A ridge of high pressure has held sway over New Zealand since early November, and has set the tone for hot and dry weather.
In the last week of November conditions were favourable for inland thunderstorms driven by afternoon heating, but these eased off as we moved into December and stable weather resumed.
This week however, has seen an increase in the ability of fronts to make progress into the ridge, although they have weakened as they do so. Following the fronts southerly winds have allowed for cooler air masses, particularly in the south.
On Wednesday a southerly moved up the country, bringing rain and thunderstorms especially to eastern parts, and temperatures at Dunedin airport reached a daily maximum of only 14 degrees. Two days later, northerlies were back and the airport recorded a max of 28 degrees.
A front is working up the South Island today, and a Severe Weather Watch for heavy rain is in force for Fiordland. Following the front southerlies set in, and the watch extends to Dunedin and North Otago where heavy rain and thunderstorms could bring up to 40mm of rain in 12 hours. On Monday this front moves over the North Island, bringing a brief spell of rain.

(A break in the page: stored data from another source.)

DFT results

According to PBEsol, PtCeSi in No. 109 (remark: doubtful: the average over energy may be far from the value at the Fermi level itself, and can even change the other way) has a D(E) averaged from about 0.4 eV below to about 0.4 eV above EF of 2.664 states/eV per atom.
According to HSE06, Ag3Ni4Ru in No. 1 has a D(E) averaged from about 0.4 eV below to about 0.4 eV above EF of 0.309 states/eV per atom, a spin polarisation near the Fermi level of -21.65 % and a max. atomic spin moment ms of 1.889 μ_B.
According to r2SCAN+SOC, Sn6GaBa2 in No. 225 has a D(E) averaged from about 0.4 eV below to about 0.4 eV above EF of 0.456 states/eV per atom.
According to r2SCAN+rVV10, InSe in No. 59 has a D(E) averaged from about 0.4 eV below to about 0.4 eV above EF of 0.138 states/eV per atom.
According to HSE06, neutral antisite copper on the silver sublattice in Cu4AgCa in No. 216 (supercell of 24 atoms) has a D(E) averaged from about 0.4 eV below to about 0.4 eV above EF of 0.323 states/eV per atom.
At the PBEsol level, P substituting for Se in a sheet of Nb2WS4Se2 (1 in 8) shows a D(E) averaged from about 0.4 eV below to about 0.4 eV above EF of 0.581 states/eV per atom.
At the r2SCAN level, iron substituting for gold in AuNi4S8 in No. 216 (1 of 4 replaced) shows a D(E) averaged from about 0.4 eV below to about 0.4 eV above EF of 0.491 states/eV per atom.
According to r2SCAN, lithium substituting for copper in SnAuCu in No. 139 (1 of 10 replaced) has a D(E) averaged from about 0.4 eV below to about 0.4 eV above EF of 0.289 states/eV per atom.
According to LDA, lacunar spinel GaMo4S8 in No. 216 has a D(E) averaged from about 0.4 eV below to about 0.4 eV above EF of 0.528 states/eV per atom and a max. atomic spin moment ms of 0.000 μ_B.
According to r2SCAN, RuSrP in No. 129 has a D(E) averaged from about 0.4 eV below to about 0.4 eV above EF of 0.492 states/eV per atom.
At the PBEsol level, a neutral tantalum vacancy (site 2 of 3) in VTa3Hf2C6 in No. 156 (supercell of 48 atoms) shows a D(E) averaged from about 0.4 eV below to about 0.4 eV above EF of 0.287 states/eV per atom.
According to MS1, In2ZnPt9 in No. 123 has a D(E) averaged from about 0.4 eV below to about 0.4 eV above EF of 0.657 states/eV per atom.
At the LDA level, ZrTi3Te8 in R-3m shows a D(E) averaged from about 0.4 eV below to about 0.4 eV above EF of 0.542 states/eV per atom.
At the PBEsol level, a neutral antimony vacancy in TiSbTe in No. 12 (supercell of 30 atoms) shows a D(E) averaged from about 0.4 eV below to about 0.4 eV above EF of 0.433 states/eV per atom.
According to r2SCAN, a neutral silver vacancy in AlAgAu2Te4 in No. 121 (supercell of 32 atoms) has a D(E) averaged from about 0.4 eV below to about 0.4 eV above EF of 0.577 states/eV per atom.
At the r2SCAN level, CoZr3Ge2 in No. 62 shows a D(E) averaged from about 0.4 eV below to about 0.4 eV above EF of 0.643 states/eV per atom.
At the revTPSS level, 2H-NbSe2 in No. 194 shows a D(E) averaged from about 0.4 eV below to about 0.4 eV above EF of 0.726 states/eV per atom.
According to AM05, In4Cu4AgPd3 in No. 156 has a D(E) averaged from about 0.4 eV below to about 0.4 eV above EF of 0.332 states/eV per atom.
According to rSCAN, antimony substituting for sulfur in SnTaS2Se2 in No. 164 (1 of 8 replaced) has a D(E) averaged from about 0.4 eV below to about 0.4 eV above EF of 0.356 states/eV per atom.
At the PBEsol level, neutral antisite germanium on the aluminum sublattice (next to 1 Al and 2 Ge) in SnAl2Sr3Ge in No. 44 (supercell of 35 atoms) shows a D(E) averaged from about 0.4 eV below to about 0.4 eV above EF of 0.377 states/eV per atom.
According to LDA, Al3In3P5Sb in No. 156 has a D(E) averaged from about 0.4 eV below to about 0.4 eV above EF of 0.092 states/eV per atom.
At the BEEF-vdW level, neutral antisite ruthenium on the gallium sublattice (5-fold site) in Ga2NiRuLa in No. 129 (supercell of 30 atoms) shows a D(E) averaged from about 0.4 eV below to about 0.4 eV above EF of 0.750 states/eV per atom.
According to PBEsol, niobium substituting for zirconium in hexagonal ZrP in No. 194 (1 of 16 replaced) has a D(E) averaged from about 0.4 eV below to about 0.4 eV above EF of 0.303 states/eV per atom.
At the HSE06 level, a neutral hafnium vacancy (15-fold site) in InHf3N in No. 63 (supercell of 30 atoms) shows a D(E) averaged from about 0.4 eV below to about 0.4 eV above EF of 0.411 states/eV per atom.
According to HSE03, a neutral silicon vacancy (next to 1 Ge, 2 Si and 1 Sn) in ordered Si0.5Ge0.125Sn0.375 in No. 35 (supercell of 32 atoms) has a D(E) averaged from about 0.4 eV below to about 0.4 eV above EF of 0.178 states/eV per atom.
At the AM05 level, Pt substituting for Pd in Ca4PdAg in P4/mcc (1 in 4) shows a D(E) averaged from about 0.4 eV below to about 0.4 eV above EF of 0.667 states/eV per atom.
According to PBEsol, a neutral Ti-on-Ta antisite in Ti2TaMo3 in P3m1 (36-atom cell) has a D(E) averaged from about 0.4 eV below to about 0.4 eV above EF of 1.063 states/eV per atom.
According to PBEsol, Sc2PtPd in P4/mmm has a D(E) averaged from about 0.4 eV below to about 0.4 eV above EF of 0.669 states/eV per atom.
According to PBEsol, Al15Fe9O32 in No. 12 (remark: not the ground state) has a D(E) averaged from about 0.4 eV below to about 0.4 eV above EF of 0.434 states/eV per atom, a spin polarisation near the Fermi level of -96.92 % and a max. atomic spin moment ms of 3.547 μ_B.
According to optPBE-vdW, Ba substituting for La (site 1 of 2) in La3Ag3Zn8 in C2/m (1 in 6) has a D(E) averaged from about 0.4 eV below to about 0.4 eV above EF of 0.536 states/eV per atom.
At the PBEsol level, Mo5WTa6 in No. 71 shows a D(E) averaged from about 0.4 eV below to about 0.4 eV above EF of 0.724 states/eV per atom.
According to vdW-DF3-opt1, PdNiSe2 in No. 58 has a D(E) averaged from about 0.4 eV below to about 0.4 eV above EF of 0.643 states/eV per atom.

Unfortunately, the front is fast moving, so total rainfall amounts are not expected to be large except in localised spots affected by thunderstorms. For this reason, a watch for heavy rain has been issued for ranges of Gisborne and eastern Bay of Plenty during Monday afternoon and evening.
Thunderstorms also make a return today and next week, with a watch for severe thunderstorms issued for the central North Island this afternoon and evening. The South Island could also see a few strikes, both in the west as the front passes and in the east in the following southerly. On Monday the risk of thunderstorms eases in the South Island, but persists for much of the north.
Looking ahead more fronts find their way through the ridge, bringing much of their rainfall to the southwest. Temperatures will yoyo, with many places expecting top temperatures around 10 degrees cooler tomorrow, and seesawing through the week. Christchurch for example has maximum temperatures of 30 today, 19 on Monday, 26 on Tuesday, 19 on Wednesday and 29 on Thursday.
“As fronts make inroads onto New Zealand we can expect more variable weather conditions,” says meteorologist Tom Adams.
“The biggest fluctuations between cool and hot, wet and dry, will be in the south. Further north the fronts will have weakened, but we still expect the coming weather to be more changeable than during the last few weeks.
“With the holidays approaching and people starting to make outdoor plans, it is worth remembering the weather does change, and it always pays to keep an eye on the latest forecasts. Don't take fine weather for granted!”